We need to match the given graphs with the functions provided. Let's analyze each graph and function:

Graph 1:

The graph shows an exponential growth function. It passes through points like (0,1), (1,2), (2,4), (3,8). This suggests a function of the form \( y = a^x \) or \( y = a^x + c \). Since it passes through (0,1), \( c = 0 \) and \( a = 2 \). Therefore, the function is \( y = 2^x \).

Graph 2:

The graph shows a logarithmic function. The y-values are increasing slowly as x increases. It seems to be the inverse of an exponential function. If we consider \( y = \textrm{log}_b(x) \) or \( y = \textrm{ln}(x) \) or \( y = \textrm{lg}(x) \). Observing the values, when \( x=1 \), \( y=0 \). When \( x=10 \), \( y=1 \). When \( x=100 \), \( y=2 \). This is characteristic of the common logarithm \( y = \textrm{lg}(x) \).

Graph 3:

The graph shows a periodic wave function. It passes through \( (0,0) \), \( (\frac{\pi}{2}, 1) \), \( (\pi, 0) \), \( (-\frac{\pi}{2}, -1) \). This is the standard sine wave, \( y = \textrm{sin}(x) \).

Function Options:

• \( y = \textrm{sin}(x)+3 \)
• \( y = \textrm{cos}(x) \)
• \( y = 2^x \)
• \( y = 2^{-x} \)
• \( y = e^x \)
• \( y = \textrm{ln}(x) \)
• \( y = \textrm{lg}(x) \)
• \( y = \textrm{sin}(x) \)

Matching:

• Graph 1 matches with \( y = 2^x \).
• Graph 2 matches with \( y = \textrm{lg}(x) \).
• Graph 3 matches with \( y = \textrm{sin}(x) \).

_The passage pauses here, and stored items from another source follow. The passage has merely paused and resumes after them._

Surrogate-model predictions

R-3m PtTe(0001) deposited on P41212 SiO2(100) by ML-predicted r²SCAN+rVV10 (remark: this method failed a lab check: work of separation) -> work of separation (WoS) 1.1 J/m2
I4/mmm Y2BiO2(103) deposited on Pnma Sn2S3(001) by ML-predicted r²SCAN+rVV10 (remark: this method failed a lab check: work of separation) -> work of separation (WoS) 0.9 J/m2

Estimated by a model fitted to DFT

Crystal & Method & Remark & Work of separation (WoS) [J m-2] \\
\hline
Im-3m Li(110) on Pm-3m HoHg(110) & ML-r²SCAN+rVV10 & - & 1.52 \\
R32 Ni$_{3}$S$_{2}$ (10-11) deposited on I4/mcm Cr$_{5}$B$_{3}$ (101) & ML-r²SCAN+rVV10 & - & 3.35 \\
P6$_{2}$22 NbSi$_{2}$ (10-11) deposited on R-3c Ga$_{2}$O$_{3}$ (01-12) & ML-r²SCAN+rVV10 & this method failed a lab check: work of separation & 1.88 \\
I4/mmm Ba$_{3}$In$_{2}$O$_{6}$ (001) deposited on Fd-3m ZnFe$_{2}$O$_{4}$ (100) & ML-r²SCAN+rVV10 & - & 1.57 \\
Im-3m W (100) deposited on Pnma PtGe (001) & ML-r²SCAN+rVV10 & - & 4.3 \\
C2/m Nb$_{6}$C$_{5}$ (110) deposited on Fm-3m Li$_{2}$Se (111) & ML-r²SCAN+rVV10 & this method failed a lab check: work of separation & 1.58 \\
P4/mmm Ba2Nb5O9(001) on F-43m GaAs(100) & ML-r²SCAN+rVV10 & this method failed a lab check: work of separation & 1.25 \\
P-3m1 SrMg2Bi2(0001) on P-62m CaAgP(10-10) & ML-r²SCAN+rVV10 & - & 1.32 \\
Fm-3m NiSi2(111) on P-3m1 Sc2C(0001) & ML-r²SCAN+rVV10 & - & 3.17 \\
Pm-3m ErMg (100) deposited on F-43m AlAs (100) & ML-r²SCAN+rVV10 & this method failed a lab check: work of separation & 2.68 \\
P-3m1 Ag$_{2}$F (10-10) deposited on Pm-3m FeRh (110) & ML-r²SCAN+rVV10 & - & 2.42 \\
P6$_{3}$/mmc Ru (10-10) deposited on R-3 CaSnF$_{6}$ (01-12) & ML-r²SCAN+rVV10 & this method failed a lab check: work of separation & 0.73 \\
Cmcm TiSi$_{2}$ (010) deposited on R-3m BaSiF$_{6}$ (10-10) & ML-r²SCAN+rVV10 & this method failed a lab check: work of separation & 0.54 \\
Imm2 Cu$_{2}$SnTe$_{3}$ (101) deposited on Fd-3m NdPt$_{2}$ (100) & ML-r²SCAN+rVV10 & - & 2.11 \\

Machine-learning estimates, not calculations

estimated r2SCAN+rVV10 predicts that La(111)/PtSi(210) (MnP structure) (remark: this method has passed no lab check, and failed one on pairs that react) has a work of separation of 3.07 J/m².
estimated r2SCAN+rVV10 predicts that CdBr2(0001) (P63mc) on top of LuN(100) (Fm-3m) has a work of separation of 0.5 J/m².
estimated r2SCAN+rVV10 gives NbGa3(001) (I4/mmm) on top of PbTiO3(100) (Pm-3m) (remark: this method failed a lab check: work of separation) a work of separation of 2.3 J/m².
estimated r2SCAN+rVV10 gives Sm(0001) (P63/mmc) on top of TaSb2(20-1) (C2/m) a work of separation of 2.38 J/m².
estimated r2SCAN+rVV10 predicts that NbN(10-10) (P-6m2) on top of BaCu2O2(101) (I41/amd) (remark: this method failed a lab check: work of separation) has a work of separation of 0.87 J/m².
estimated r2SCAN+rVV10 predicts that ThN(111) (Fm-3m) on top of KO(110) (Cmce) (remark: this method failed a lab check: work of separation) has a work of separation of 2.59 J/m².
estimated r2SCAN+rVV10 predicts that R3c Ag3AsSe3(11-20) on I4/mmm BaO2(110) has a work of separation of 0.48 J/m².
estimated r2SCAN+rVV10 gives TiRe(100) (Pm-3m) on top of FeNi3(100) (Pm-3m) a work of separation of 5.11 J/m².
estimated r2SCAN+rVV10 predicts that P63/mmc NiSb(0001) on P63/mmc Cd(0001) has a work of separation of 2.17 J/m².
estimated r2SCAN+rVV10 gives Fe(100) (Im-3m) on top of Sb2Se3(100) (Pnma) (remark: this method failed a lab check: work of separation) a work of separation of 1.96 J/m².
estimated r2SCAN+rVV10 predicts that IrO2(101) (P42/mnm) on top of ZrNi3(0001) (P63/mmc) has a work of separation of 3.9 J/m².
estimated r2SCAN+rVV10 predicts that SrHg(110) (Pm-3m) on top of Tb2O2Te(103) (I4/mmm) (remark: this method failed a lab check: work of separation) has a work of separation of 1.06 J/m².
estimated r2SCAN+rVV10 gives TaTe4(100) (P4/mcc) on top of Cu2GeSe3(010) (Cc) (remark: this method failed a lab check: work of separation) a work of separation of 0.34 J/m².
estimated r2SCAN+rVV10 predicts that P63/mmc Co(0001) on C2/m CuAl(001) has a work of separation of 3.36 J/m².
estimated r2SCAN+rVV10 gives MgAg(110) (Pm-3m) on top of CaBr2(010) (Pnnm) (remark: this method failed a lab check: work of separation) a work of separation of 0.3 J/m².
estimated r2SCAN+rVV10 predicts that Pt2B(0001) (P63/mmc) on top of Co(100) (Fm-3m) has a work of separation of 4.13 J/m².
estimated r2SCAN+rVV10 gives P63/mmc NiSb(10-10) on P63mc ZnO(11-20) (remark: this method failed a lab check: work of separation) a work of separation of 0.67 J/m².
estimated r2SCAN+rVV10 predicts that Im-3m Cs(111) on P63/mmc BN(0001) (remark: this method failed a lab check: work of separation) has a work of separation of 0.23 J/m².
estimated r2SCAN+rVV10 gives Mo3Al2C(110) (P4132) on top of NdPt2(110) (Fd-3m) a work of separation of 3.46 J/m².
estimated r2SCAN+rVV10 predicts that Fm-3m Co2FeSi(100) on Cmcm Sr3Sn2O7(100) (remark: this method failed a lab check: work of separation) has a work of separation of 1.95 J/m².
estimated r2SCAN+rVV10 gives Cmcm ZrSi2(001) on Fdd2 Y3Ge5(010) a work of separation of 1.85 J/m².
estimated r2SCAN+rVV10 gives TaSi2(10-10) (P6422) on top of NbTe4(100) (P4/mcc) a work of separation of 1.54 J/m².
estimated r2SCAN+rVV10 gives Ta3Al2C(100) (P4132) on top of Mo5Ge3(100) (I4/mcm) a work of separation of 3.37 J/m².
estimated r2SCAN+rVV10 gives BiI3(0001) (R-3) on top of Bi2SiO5(100) (Cmc21) a work of separation of 0.26 J/m².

Estimated by a model fitted to DFT

K<sub>2</sub>SO<sub>4</sub> (100)/Mg<sub>2</sub>GeO<sub>4</sub> (111) stack
functional: surrogate r²SCAN+rVV10
work of separation: 1.4 J/m²

Pd (110)/rhombohedral Ga<sub>2</sub>O<sub>3</sub> (0001) stack
functional: surrogate r²SCAN+rVV10
remark: this method failed a lab check: work of separation
work of separation: 1.5 J/m²

Zr (0001) on top of aluminium diboride-structured MgB<sub>2</sub> (10−11)
functional: surrogate r²SCAN+rVV10
remark: this method has passed no lab check, and failed one on pairs that react
work of separation: 3.9 J/m²

Ca (001) on top of ZrO<sub>2</sub> (001) (tetragonal zirconia type)
functional: surrogate r²SCAN+rVV10
remark: this method failed a lab check: a work of adhesion's change between two substrates
work of separation: 1.5 J/m²

Ni (110)/YH<sub>2</sub> (110) stack
functional: surrogate r²SCAN+rVV10
work of separation: 2.7 J/m²

Pnma PtSi(101) on P63/mcm Hf5Ge3(10-11)
functional: surrogate r²SCAN+rVV10
work of separation: 3.3 J/m²

P63/mmc V2GaC(0001) on P6/mmm CoSn(0001)
functional: surrogate r²SCAN+rVV10
work of separation: 5 J/m²

NiSb (10-10)/LaNi<sub>2</sub> (100) stack
functional: surrogate r²SCAN+rVV10
work of separation: 2.5 J/m²

Sm<sub>2</sub>O<sub>2</sub>S (0001)/CdF<sub>2</sub> (111) stack
functional: surrogate r²SCAN+rVV10
work of separation: 1.6 J/m²

SrRuO<sub>3</sub> (010)/Ru<sub>2</sub>Si (001) stack
functional: surrogate r²SCAN+rVV10
work of separation: 2.8 J/m²

LaTe (100)/Ga (001) stack
functional: surrogate r²SCAN+rVV10
work of separation: 1.4 J/m²

WN (10-10)/Nb<sub>2</sub>C (100) stack
functional: surrogate r²SCAN+rVV10
work of separation: 3.2 J/m²

Mo<sub>3</sub>Te<sub>4</sub> (01-12)/YZn (100) stack
functional: surrogate r²SCAN+rVV10
work of separation: 1.9 J/m²

Fm-3m Cu(110) on R-3m RbSmS2(0001)
functional: surrogate r²SCAN+rVV10
remark: this method failed a lab check: work of separation
work of separation: 0.3 J/m²

I4/mmm Pa(101) on Fdd2 Sr3As4(110)
functional: surrogate r²SCAN+rVV10
remark: this method failed a lab check: work of separation
work of separation: 2.7 J/m²

Fd-3m LiGa(111) on P-3m1 Sc2C(0001)
functional: surrogate r²SCAN+rVV10
work of separation: 1.6 J/m²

These calculated values have been blurred a little, so none is exact

approximate HSE06 predicts that a vacancy of Hf next to a vacancy of O in HfO2 (Pca21) (remark: v_Hf(-4) may not be converged; v_Hf can rearrange into a lower defect) has a pairing energy (energy released on pairing) for Vac_Hf⁴⁻ + Vac_O⁺ -> (Vac_Hf-Vac_O)³⁻ of 1.97 eV.
approximate HSE06 gives Sr on Hf's site next to W on Hf's site in HfZrO4 (Pc) (an ordered alloy) (remark: some electrons of Sr_Hf–W_Hf(-6) may be the host's own; Sr_Hf–W_Hf(-6) may not be converged; some electrons of W_Hf(-6) may be the host's own; W_Hf(-6) may not be converged; the host may rearrange around W_Hf(-6)) a pairing energy (energy released on pairing) for Fermi energy at the conduction band edge of -0.83 eV.
approximate HSE06 gives a Be–As defect pair (Be_Ga–As_Ga) in GaAs a pairing energy (energy released on pairing) for Fermi energy at the conduction band edge of -0.16 eV.
approximate HSE06 predicts that Si on Zr's site next to interstitial H in monoclinic ZrO2 (P21/c) has a pairing energy (energy released on pairing) for Si_Zr⁰ + H_i⁺ -> (Si_Zr-H_i)⁺ of 0.44 eV.
approximate HSE06 predicts that B on Mg's site next to Ga on Mg's site in MgO (Fm-3m) has a pairing energy (energy released on pairing) for B_Mg⁺ + Ga_Mg⁺ -> (B_Mg-Ga_Mg)²⁺ of 0.02 eV.
approximate HSE06 gives Ga on Si's site next to interstitial Cu in diamond cubic Si (Fd-3m) a pairing energy (energy released on pairing) for neutral pair from neutral constituents of 1.74 eV.
approximate HSE06 gives a F–F defect pair (F_O–F_O) in quartz (SiO2) (P3_221, no. 154) a pairing energy (energy released on pairing) for F_O⁻ + F_O⁻ -> (F_O-F_O)²⁻ of -1.03 eV.
approximate HSE06 gives an In–Cd defect pair (In_Ga–Cd_Ga) in GaN a pairing energy (energy released on pairing) for Cd_Ga⁻ + In_Ga⁰ -> (Cd_Ga-In_Ga)⁻ of 0.16 eV.
approximate HSE06 predicts that Ca on Ga's site next to Mg on Ga's site in beta-Ga2O3 (C2/m) (remark: the host may rearrange around Ca_Ga–Mg_Ga(+1)) has a pairing energy (energy released on pairing) for Fermi level at the host's own trapped hole's level of 0.56 eV.
approximate HSE06 gives a Cu–C defect pair (Cu_i–C_O) in sapphire (Al2O3) (remark: C_O–Cu_i(+8) may not be converged; C_O(+6) may not be converged; a level of C_O–Cu_i may be missing) a pairing energy (energy released on pairing) for Fermi energy at the valence band edge of -3.89 eV.
approximate HSE06 gives a Mg–C defect pair (Mg_Al–C_N) in AlN a pairing energy (energy released on pairing) for neutral pair from neutral constituents of 1.65 eV.
approximate HSE06 predicts that Al on Si's site next to P on Si's site in 3C-SiC (F-43m) (remark: Al_Si(0) may not be converged) has a pairing energy (energy released on pairing) for neutral pair from neutral constituents of 2.59 eV.
approximate HSE06 predicts that a Cl–Cl defect pair (Cl_O–Cl_O) in cuprite (Cu2O) (remark: the host may rearrange around Cl_O(-1)) has a pairing energy (energy released on pairing) for Fermi energy at the conduction band edge of 0.55 eV.
approximate HSE06 gives an Y–Y defect pair (Y_Sn–Y_Sn) in α-SnO (P4/nmm, no. 129) a pairing energy (energy released on pairing) for neutral pair from neutral constituents of 1.11 eV.
approximate HSE06 gives a Ta–C defect pair (Ta_Mo–C_S) in 2H-MoS2 a pairing energy (energy released on pairing) for Fermi energy at mid-gap of -0.5 eV.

Surrogate-model predictions

We ran ML-r2SCAN+rVV10 on Mg (0001) on baddeleyite-structured HfO2 (111) (remark: this method failed a lab check: a work of adhesion's change between two substrates) and found that its work of separation is 0.84 J/m².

Surrogate-model predictions

We ran ML-estimated r2SCAN+rVV10 on tungsten(110) (Im-3m) on top of orthorhombic hafnium pentatelluride (010) and found that its work of separation (WoS) is 1.6 J m-2. We ran ML-estimated r2SCAN+rVV10 on hexagonal scandium diboride (0001) on top of cubic SrPd2(100) and found that its work of separation (WoS) is 3.5 J m-2. We ran ML-estimated r2SCAN+rVV10 on monoclinic Nb2Se(100) on top of trigonal lead metaantimonate (11-20) (remark: this method failed a lab check: work of separation) and found that its work of separation (WoS) is 2.3 J m-2. When hexagonal tantalum diboride (0001) on top of hexagonal ytterbium disilicide (11-20) is calculated with ML-estimated r2SCAN+rVV10, the work of separation (WoS) is 3.4 J m-2. We ran ML-estimated r2SCAN+rVV10 on hexagonal magnesium(0001) on top of hexagonal gallium nitride (10-10) (remark: this method failed a lab check: work of separation) and found that its work of separation (WoS) is 1.9 J m-2. We ran ML-estimated r2SCAN+rVV10 on orthorhombic hafnium disilicide (001) on top of tetragonal InPS4(100) (remark: this method failed a lab check: work of separation) and found that its work of separation (WoS) is 1.1 J m-2. When tetragonal molybdenum dioxide (100) on top of rhombohedral Ba3P2O8(0001) is calculated with ML-estimated r2SCAN+rVV10 (remark: this method failed a lab check: work of separation), the work of separation (WoS) is 0.5 J m-2. We ran ML-estimated r2SCAN+rVV10 on I4/mcm Mo5Si3(110) on Pnma Co2Si(001) and found that its work of separation (WoS) is 4.4 J m-2.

The functions \( y = \textrm{sin}(x)+3 \), \( y = \textrm{cos}(x) \), \( y = 2^{-x} \), \( y = e^x \), \( y = \textrm{ln}(x) \) are not represented by the displayed graphs.

Final Matches:

1. Graph 1: \( y = 2^x \)
2. Graph 2: \( y = \textrm{lg}(x) \)
3. Graph 3: \( y = \textrm{sin}(x) \)